Fuzzy modelling of growth potential in forest development simulation

Abstract

In the paper, we introduce a new fuzzy-based model for calculation of plant growth potential in the context of forest development simulation, which is an important tool for prediction and monitoring of forest biodiversity. When modelling a forest ecosystem, one needs to account for a significant amount of ambiguity in the specification of plant requirements and environmental conditions, whose overlap determines the competitive potential of co-occurring species. The proposed fuzzy model addresses the imprecision and uncertainty about proper interpretation of numerically estimated growth conditions with respect to linguistically specified plant requirements.

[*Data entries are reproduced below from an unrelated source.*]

{"compound": "PuY₃Cs₃S₈", "space_group": "R3̄m, rhombohedral", "method": "r²SCAN+rVV10", "3p orbital population per S atom (occupied states)": 4.8, "band center ε_3p − E_VBM of occupied S states [eV]": -1.70}
{"compound": "LaAcS3", "space_group": "Pnma", "method": "r²SCAN+rVV10", "hull distance [meV per atom]": 0.0, "cohesive energy of the solid [eV/atom]": 6.01, "mass density [g/cm^3]": 5.84, "heat of formation with spin-orbit effects included [eV/atom]": -2.552}
{"compound": "Rh₂USi₂", "space_group": "I4/mmm, tetragonal", "method": "DFT (r2SCAN)", "width of the hyperbolic frequency range [eV]": 0.00, "mean imaginary part of the interband dielectric function from 800 to 2500 nm": 37}
{"compound": "La₂SrSe₄", "space_group": "Pnma, orthorhombic", "method": "r²SCAN+rVV10 shifted to the HSE06 gap", "n∞": 2.53, "ion-clamped dielectric constant": 6.41, "n at 589 nm": 2.75, "optical anisotropy Δn in the long-wavelength limit": 0.006, "Δn at 589 nm": 0.026, "direct absorption onset at α = 1 μm⁻¹ [eV]": 2.78}
{"compound": "Rh₅Y₈C₁₂", "space_group": "C2/m, monoclinic", "method": "DFT (r2SCAN)", "modulus of rigidity [GPa]": 62.0, "tensile modulus [GPa]": 158, "Poisson's ratio σ": 0.27, "mass density [g/cm^3]": 6.22, "bulk modulus B [GPa]": 113, "Ranganathan–Ostoja-Starzewski anisotropy index": 0.52}
{"compound": "(C₆H₄O₂)(C₆I₂F₄)", "space_group": "P1̄, triclinic", "method": "r²SCAN+rVV10", "energy separation between the two highest valence bands [eV]": 0.41}
{"compound": "Y2AgAu3", "space_group": "P4mm", "method": "DFT (r2SCAN)", "modulus of rigidity [GPa]": 35.9, "tensile modulus [GPa]": 96.1, "Poisson's ratio σ": 0.34, "mass density [g/cm^3]": 11.6, "bulk modulus B [GPa]": 97.7, "Ranganathan–Ostoja-Starzewski anisotropy index": 1.1}
{"compound": "CoMnAs", "space_group": "P6̄2m, hexagonal", "method": "DFT (r2SCAN)", "remark": "metallic, and in good metals electrons carry most of the heat", "Pugh ratio (K/G)": 2.14, "longitudinal sound velocity vL [km s⁻¹]": 5.23, "transverse elastic wave velocity vt [km s⁻¹]": 2.80, "vm [km s⁻¹]": 3.13, "Debye temp. [K]": 395, "minimum phonon thermal conductivity [W m-1 K-1]": 1.1}
{"compound": "HgCuRa₂O₄", "space_group": "P4/mmm, tetragonal", "method": "DFT (r2SCAN)", "total magnetic moment per atom [μB/atom]": 0.00}
{"compound": "Fe₆ScGe₆", "space_group": "Cmcm, orthorhombic", "method": "DFT (r2SCAN)", "mean atomic volume [Å3/atom]": 13.8, "experiment": "Fe6ScGe6 (P6/mmm): volume 13.66 Å³/atom (diffraction)"}
{"compound": "AuCuY₂O₄", "space_group": "P6̄m2, hexagonal", "method": "DFT (r2SCAN)", "4d orbital population per Y atom (occupied states)": 1.2, "band center ε_4d − E_VBM of occupied Y states [eV]": -3.80, "3d orbital population per Cu atom (occupied states)": 9.6, "band center ε_3d − E_VBM of occupied Cu states [eV]": -0.99, "5d orbital population per Au atom (occupied states)": 9.5, "band center ε_5d − E_VBM of occupied Au states [eV]": -2.50}
{"compound": "PbRu₂Th₂", "space_group": "Cmmm, orthorhombic", "method": "DFT (r2SCAN)", "mean atomic volume [Å3/atom]": 24.0}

Individual requirement levels are represented as fuzzy sets to which estimated growth conditions are mapped, while plant needs are modelled as fuzzy numbers with adjustable tolerance radii. The growth potential with respect to a particular resource is then calculated as a membership of condition mean in a fuzzy set of plant demand. We validate the model operation within the ForestMAS simulator on real data obtained from six decades of observations registered at a forest fire recovery site in northern Slovenia. We show that the enhanced expressiveness about the tolerance of tree species to deviations of growth conditions allows the fuzzy model to improve the accuracy of forest composition prediction with respect to the crisp model. Sensitivity analysis also shows that, in many cases, the fuzzy model increases simulation robustness with respect to vaguely defined plant needs and estimated site conditions.